--- HOW TO COMPLETE THIS TASK ---
Here are some entries. Print them exactly as they are.

--- MATERIAL PROVIDED ---

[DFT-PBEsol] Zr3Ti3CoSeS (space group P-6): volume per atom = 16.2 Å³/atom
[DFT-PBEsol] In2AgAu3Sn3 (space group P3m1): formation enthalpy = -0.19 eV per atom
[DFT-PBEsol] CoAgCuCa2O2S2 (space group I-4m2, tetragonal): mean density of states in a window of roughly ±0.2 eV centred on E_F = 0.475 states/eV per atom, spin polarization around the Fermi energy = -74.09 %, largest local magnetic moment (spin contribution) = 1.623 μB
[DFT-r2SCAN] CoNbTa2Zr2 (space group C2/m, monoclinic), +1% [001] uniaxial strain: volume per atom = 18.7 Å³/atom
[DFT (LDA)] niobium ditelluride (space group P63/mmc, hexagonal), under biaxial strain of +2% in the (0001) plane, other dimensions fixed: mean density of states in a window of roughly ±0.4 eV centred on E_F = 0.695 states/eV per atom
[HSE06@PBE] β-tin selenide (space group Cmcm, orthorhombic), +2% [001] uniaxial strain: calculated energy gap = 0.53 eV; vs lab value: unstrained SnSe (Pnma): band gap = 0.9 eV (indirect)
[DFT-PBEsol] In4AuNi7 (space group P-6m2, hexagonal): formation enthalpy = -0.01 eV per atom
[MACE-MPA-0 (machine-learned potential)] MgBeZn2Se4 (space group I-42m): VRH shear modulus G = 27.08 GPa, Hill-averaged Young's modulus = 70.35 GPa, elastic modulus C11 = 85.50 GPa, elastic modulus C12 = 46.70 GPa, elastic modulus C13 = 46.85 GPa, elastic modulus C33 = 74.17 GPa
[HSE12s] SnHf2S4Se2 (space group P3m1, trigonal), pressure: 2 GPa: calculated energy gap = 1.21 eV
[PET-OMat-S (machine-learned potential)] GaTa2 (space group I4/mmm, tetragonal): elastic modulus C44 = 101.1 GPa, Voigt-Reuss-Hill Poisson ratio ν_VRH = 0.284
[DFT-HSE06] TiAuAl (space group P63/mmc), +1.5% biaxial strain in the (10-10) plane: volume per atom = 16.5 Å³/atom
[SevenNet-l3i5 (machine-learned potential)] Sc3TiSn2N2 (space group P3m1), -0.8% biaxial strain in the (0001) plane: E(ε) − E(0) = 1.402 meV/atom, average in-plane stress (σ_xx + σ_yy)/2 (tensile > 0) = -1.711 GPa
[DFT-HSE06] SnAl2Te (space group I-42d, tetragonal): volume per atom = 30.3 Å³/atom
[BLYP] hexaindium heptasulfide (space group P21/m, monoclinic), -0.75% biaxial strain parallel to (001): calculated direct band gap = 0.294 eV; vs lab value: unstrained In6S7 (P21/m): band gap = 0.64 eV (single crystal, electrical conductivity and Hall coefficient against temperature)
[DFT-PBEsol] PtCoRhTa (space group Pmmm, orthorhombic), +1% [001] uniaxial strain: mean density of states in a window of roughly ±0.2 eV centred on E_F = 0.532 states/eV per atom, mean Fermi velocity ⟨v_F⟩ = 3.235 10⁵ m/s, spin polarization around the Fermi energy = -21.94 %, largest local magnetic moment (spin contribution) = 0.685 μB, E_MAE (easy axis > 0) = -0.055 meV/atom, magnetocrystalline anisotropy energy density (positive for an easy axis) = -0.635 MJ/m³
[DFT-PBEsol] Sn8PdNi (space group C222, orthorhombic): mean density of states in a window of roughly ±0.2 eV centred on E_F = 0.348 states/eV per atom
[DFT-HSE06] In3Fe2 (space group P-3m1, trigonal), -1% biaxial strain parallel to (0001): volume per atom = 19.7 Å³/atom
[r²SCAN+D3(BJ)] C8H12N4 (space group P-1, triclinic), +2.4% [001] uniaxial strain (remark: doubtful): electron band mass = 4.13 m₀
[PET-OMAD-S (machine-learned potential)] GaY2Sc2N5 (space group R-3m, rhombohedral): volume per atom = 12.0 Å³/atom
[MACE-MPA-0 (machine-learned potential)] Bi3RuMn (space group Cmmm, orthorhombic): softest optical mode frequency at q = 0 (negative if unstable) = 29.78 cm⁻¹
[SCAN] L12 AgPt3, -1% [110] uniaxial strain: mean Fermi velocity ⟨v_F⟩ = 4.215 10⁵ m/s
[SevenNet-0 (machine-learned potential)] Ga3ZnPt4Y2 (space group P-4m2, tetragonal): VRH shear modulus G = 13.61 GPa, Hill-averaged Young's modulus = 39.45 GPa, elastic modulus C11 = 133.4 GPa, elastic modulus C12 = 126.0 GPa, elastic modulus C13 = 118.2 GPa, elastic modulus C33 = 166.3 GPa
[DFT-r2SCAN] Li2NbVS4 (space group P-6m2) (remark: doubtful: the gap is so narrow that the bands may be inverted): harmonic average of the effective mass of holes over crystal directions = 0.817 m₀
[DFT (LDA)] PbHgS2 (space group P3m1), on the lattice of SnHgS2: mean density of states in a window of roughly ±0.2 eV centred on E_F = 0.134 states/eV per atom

--- OUTPUT FOR THIS EXERCISE ---
[DFT-PBEsol] Zr3Ti3CoSeS (space group P-6): volume per atom = 16.2 Å³/atom
[DFT-PBEsol] In2AgAu3Sn3 (space group P3m1): formation enthalpy = -0.19 eV per atom
[DFT-PBEsol] CoAgCuCa2O2S2 (space group I-4m2, tetragonal): mean density of states in a window of roughly ±0.2 eV centred on E_F = 0.475 states/eV per atom, spin polarization around the Fermi energy = -74.09 %, largest local magnetic moment (spin contribution) = 1.623 μB
[DFT-r2SCAN] CoNbTa2Zr2 (space group C2/m, monoclinic), +1% [001] uniaxial strain: volume per atom = 18.7 Å³/atom
[DFT (LDA)] niobium ditelluride (space group P63/mmc, hexagonal), under biaxial strain of +2% in the (0001) plane, other dimensions fixed: mean density of states in a window of roughly ±0.4 eV centred on E_F = 0.695 states/eV per atom
[HSE06@PBE] β-tin selenide (space group Cmcm, orthorhombic), +2% [001] uniaxial strain: calculated energy gap = 0.53 eV; vs lab value: unstrained SnSe (Pnma): band gap = 0.9 eV (indirect)
[DFT-PBEsol] In4AuNi7 (space group P-6m2, hexagonal): formation enthalpy = -0.01 eV per atom
[MACE-MPA-0 (machine-learned potential)] MgBeZn2Se4 (space group I-42m): VRH shear modulus G = 27.08 GPa, Hill-averaged Young's modulus = 70.35 GPa, elastic modulus C11 = 85.50 GPa, elastic modulus C12 = 46.70 GPa, elastic modulus C13 = 46.85 GPa, elastic modulus C33 = 74.17 GPa
[HSE12s] SnHf2S4Se2 (space group P3m1, trigonal), pressure: 2 GPa: calculated energy gap = 1.21 eV
[PET-OMat-S (machine-learned potential)] GaTa2 (space group I4/mmm, tetragonal): elastic modulus C44 = 101.1 GPa, Voigt-Reuss-Hill Poisson ratio ν_VRH = 0.284
[DFT-HSE06] TiAuAl (space group P63/mmc), +1.5% biaxial strain in the (10-10) plane: volume per atom = 16.5 Å³/atom
[SevenNet-l3i5 (machine-learned potential)] Sc3TiSn2N2 (space group P3m1), -0.8% biaxial strain in the (0001) plane: E(ε) − E(0) = 1.402 meV/atom, average in-plane stress (σ_xx + σ_yy)/2 (tensile > 0) = -1.711 GPa
[DFT-HSE06] SnAl2Te (space group I-42d, tetragonal): volume per atom = 30.3 Å³/atom
[BLYP] hexaindium heptasulfide (space group P21/m, monoclinic), -0.75% biaxial strain parallel to (001): calculated direct band gap = 0.294 eV; vs lab value: unstrained In6S7 (P21/m): band gap = 0.64 eV (single crystal, electrical conductivity and Hall coefficient against temperature)
[DFT-PBEsol] PtCoRhTa (space group Pmmm, orthorhombic), +1% [001] uniaxial strain: mean density of states in a window of roughly ±0.2 eV centred on E_F = 0.532 states/eV per atom, mean Fermi velocity ⟨v_F⟩ = 3.235 10⁵ m/s, spin polarization around the Fermi energy = -21.94 %, largest local magnetic moment (spin contribution) = 0.685 μB, E_MAE (easy axis > 0) = -0.055 meV/atom, magnetocrystalline anisotropy energy density (positive for an easy axis) = -0.635 MJ/m³
[DFT-PBEsol] Sn8PdNi (space group C222, orthorhombic): mean density of states in a window of roughly ±0.2 eV centred on E_F = 0.348 states/eV per atom
[DFT-HSE06] In3Fe2 (space group P-3m1, trigonal), -1% biaxial strain parallel to (0001): volume per atom = 19.7 Å³/atom
[r²SCAN+D3(BJ)] C8H12N4 (space group P-1, triclinic), +2.4% [001] uniaxial strain (remark: doubtful): electron band mass = 4.13 m₀
[PET-OMAD-S (machine-learned potential)] GaY2Sc2N5 (space group R-3m, rhombohedral): volume per atom = 12.0 Å³/atom
[MACE-MPA-0 (machine-learned potential)] Bi3RuMn (space group Cmmm, orthorhombic): softest optical mode frequency at q = 0 (negative if unstable) = 29.78 cm⁻¹
[SCAN] L12 AgPt3, -1% [110] uniaxial strain: mean Fermi velocity ⟨v_F⟩ = 4.215 10⁵ m/s
[SevenNet-0 (machine-learned potential)] Ga3ZnPt4Y2 (space group P-4m2, tetragonal): VRH shear modulus G = 13.61 GPa, Hill-averaged Young's modulus = 39.45 GPa, elastic modulus C11 = 133.4 GPa, elastic modulus C12 = 126.0 GPa, elastic modulus C13 = 118.2 GPa, elastic modulus C33 = 166.3 GPa
[DFT-r2SCAN] Li2NbVS4 (space group P-6m2) (remark: doubtful: the gap is so narrow that the bands may be inverted): harmonic average of the effective mass of holes over crystal directions = 0.817 m₀
[DFT (LDA)] PbHgS2 (space group P3m1), on the lattice of SnHgS2: mean density of states in a window of roughly ±0.2 eV centred on E_F = 0.134 states/eV per atom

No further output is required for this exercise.